Decide whether each of these statements agrees with the diplomatic message on democracy and peace, answering yes or no and quoting the words that settle it: (a) the representatives of the other American Republics assembled at Buenos Aires were divided over the basic principles; (b) resolution VII of Habana recommends measures against propaganda coming from abroad; (c) at the time of the Conference of Mexico City, the war had already lasted three years.

_Text provided_.
**********

The Uruguayan Minister for Foreign Affairs (Larreta) to the Secretary of State 14
In the note of this Ministry under date of October 19,16 I stated that the “parallelism between democracy and peace must constitute a strict rule of action in inter-American policy”. And I added that the highest respect for the principle of non-intervention by a state in the affairs of another, a principle established during the last decade, does not [Page 191]shield without limitation “the notorious and repeated violation by any republic of the elementary rights of man and of the citizen, nor the non-fulfilment of obligations freely contracted by a state with respect to its external and internal duties and which entitle it to be an active member of the international community”.
This Ministry is deeply aware of the urgent need of developing these concepts, and of proposing to the American governments an exchange of views in an effort to arrive at formulas and solutions that will bring into concrete reality this sense of right which is so firmly held in the Americas. If before the war the interdependence of democracy and peace was a recognized concept in inter-American relations, that concept has, since the terrible experience of the war, acquired the force of an absolute truth.
At the Conference for the Maintenance of Peace held in Buenos Aires in 1936,17 President Roosevelt said:
“First, it is our duty by every honorable means to prevent any future war among ourselves. This can best be done through the strengthening of the processes of constitutional democratic government—to make these processes conform to the modern need for unity and efficiency and, at the same time, preserve the individual liberties of our citizens. By so doing, the people of our nations, unlike the people of many nations who live under other forms of government, can and will insist on their intention to live in peace. Thus will democratic government be justified throughout the world.”
Since the representatives of the other American Republics assembled at Buenos Aires unanimously shared these basic principles, there was proclaimed “the existence of a solidary democracy in America”.
At every inter-American meeting held since that time, identical concepts have been stated.
In Panama, in 1939,18 it was said that—
“On more than one occasion the American Republics have affirmed their adherence to the democratic ideal which prevails in this Hemisphere;
“This ideal may be endangered by the action of foreign ideologies inspired in diametrically opposite principles; and
“It is advisable, consequently, to protect the integrity of this ideal through the adoption of appropriate measures.”
In Habana, in 1940,19 resolution VII refers to the “Diffusion of Doctrines Tending to Place in Jeopardy the Common Inter-American Democratic Ideal or To Threaten the Security and Neutrality of the American Republics,” and recommends a series of measures against propaganda originating abroad or carried out by foreign elements within the republics of the continent.
In Rio de Janeiro, 1942,20 measures intended to “prevent or punish as crimes, acts against democratic institutions” were confirmed and strengthened.
In March 1945, at the Conference of Mexico City21 the American Republics, still under the impact of the tragic experience of a war which had already lasted five years, gave vital force and meaning to these concepts in numerous declarations. In resolution VII the American Republics “affirmed their adherence to the democratic ideal”, and declared that “it is desirable to safeguard this ideal” and that “the dissemination of totalitarian doctrines in this Continent would endanger the American democratic ideal”.

**********

_Material provided_.

Relaxed structures: CoAgAs4

Films of CoAgAs4 with (010) faces were cut to different thicknesses. Each has the bulk's composition, and bare surfaces. The in-plane lattice was held at the bulk's, and all atoms relaxed.

CoAgAs4 (P21/c), relaxed in PBEsol (CP2K):
{"group": "P2_1/c", "cell": {"a": 5.998, "b": 5.948, "c": 5.931, "beta": 90.03}, "sites": [["Ag", "2a", 0, 0, 0], ["As", "4e", 0.1442, 0.6085, 0.1029], ["As", "4e", 0.4063, 0.1331, 0.1335], ["Co", "2d", 0.5, 0, 0.5]]}

The (010) surface of CoAgAs4 (P21/c), 6.0 Å film, relaxed in PBE (GPAW):
12
Lattice="5.9901 0 0 -0.0291 6.0385 0 0 0 17.5751" pbc="T T F"
As 2.286 0.99 6.803
As 3.675 5.047 6.79
Ag -0.001 0 7.045
Co 2.981 3.021 7.667
As 5.118 2.183 7.78
As 0.842 3.856 7.78
As 2.123 2.183 9.795
As 3.837 3.856 9.795
Co -0.014 3.021 9.908
Ag 2.994 0 10.53
As 5.281 0.99 10.773
As 0.68 5.047 10.785

The (010) surface of CoAgAs4 (P21/c), 6.0 Å film, relaxed in PBEsol (CP2K):
12
Lattice="5.9318 0.0151 0 -0.0135 5.9943 0 0 0 17.5751" pbc="T T F"
As 2.262 1.009 6.819
As 3.657 4.998 6.802
Ag 5.931 0.015 7.017
Co 2.96 3.007 7.674
As 5.071 2.166 7.805
As 0.847 3.844 7.806
As 2.105 2.158 9.77
As 3.813 3.852 9.769
Co -0.006 2.999 9.901
Ag 2.965 0.007 10.558
As 5.228 1.016 10.756
As 0.691 4.991 10.773

The (010) surface of CoAgAs4 (P21/c), 9.0 Å film, relaxed in PBE (GPAW):
18
Lattice="5.9901 0 0 -0.0291 6.0385 0 0 0 20.5725" pbc="T T F"
As 2.217 1.858 6.584
Ag 5.851 0.993 7.099
As 0.751 4.71 7.179
As 3.529 0.028 7.615
Co 2.837 3.817 7.647
As 5.016 3.154 8.089
As 2.128 2.53 9.473
As 0.691 5.132 9.704
Ag 2.995 0 10.286
Co -0.015 3.019 10.286
As 5.27 0.907 10.869
As 3.833 3.508 11.1
As 0.945 2.885 12.483
Co 3.124 2.222 12.925
As 2.432 6.011 12.958
As 5.21 1.328 13.394
Ag 0.11 5.045 13.473
As 3.744 4.18 13.989

The (010) surface of CoAgAs4 (P21/c), 12.0 Å film, relaxed in PBE (GPAW):
24
Lattice="5.9901 0 0 -0.0291 6.0385 0 0 0 23.57" pbc="T T F"
As 2.272 1.286 6.558
Ag 5.889 0.436 7.03
As 0.811 4.151 7.2
Co 2.879 3.206 7.639
As 3.55 5.485 7.606
As 5.077 2.589 8.101
As 2.183 2.116 9.569
As 0.785 4.776 9.668
Ag 3.086 5.733 10.267
Co 5.971 2.685 10.354
As 5.459 0.515 10.824
As 3.794 3.252 11.076
As 0.799 3.252 12.494
As 2.464 0.515 12.745
Co 2.976 2.685 13.216
Ag 0.091 5.733 13.303
As 3.78 4.776 13.902
As 5.178 2.116 14.001
As 2.082 2.589 15.469
Co 5.874 3.206 15.931
As 0.555 5.485 15.964
As 3.806 4.151 16.37
Ag 2.894 0.436 16.54
As 5.267 1.286 17.012

The (010) surface of CoAgAs4 (P21/c), 12.0 Å film, relaxed in PBEsol (CP2K):
24
Lattice="5.9318 0.0151 0 -0.0135 5.9943 0 0 0 23.57" pbc="T T F"
As 2.248 1.297 6.612
Ag 5.837 0.442 7.11
As 0.817 4.1 7.157
Co 2.858 3.203 7.692
As 3.537 5.447 7.676
As 5.029 2.592 8.153
As 2.157 2.087 9.588
As 0.786 4.734 9.644
Ag 3.069 5.694 10.288
Co 5.919 2.688 10.363
As 5.415 0.536 10.847
As 3.769 3.251 11.094
As 0.803 3.243 12.476
As 2.449 0.528 12.723
Co 2.953 2.68 13.207
Ag 0.103 5.687 13.282
As 3.752 4.741 13.926
As 5.123 2.095 13.982
As 2.063 2.584 15.417
Co 5.824 3.21 15.878
As 0.571 5.44 15.894
As 3.783 4.108 16.413
Ag 2.871 0.435 16.46
As 5.214 1.305 16.958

**********

_Exercise response_. (a) No: "unanimously shared these basic principles". (b) Yes: "recommends a series of measures against propaganda originating abroad". (c) No: "a war which had already lasted five years".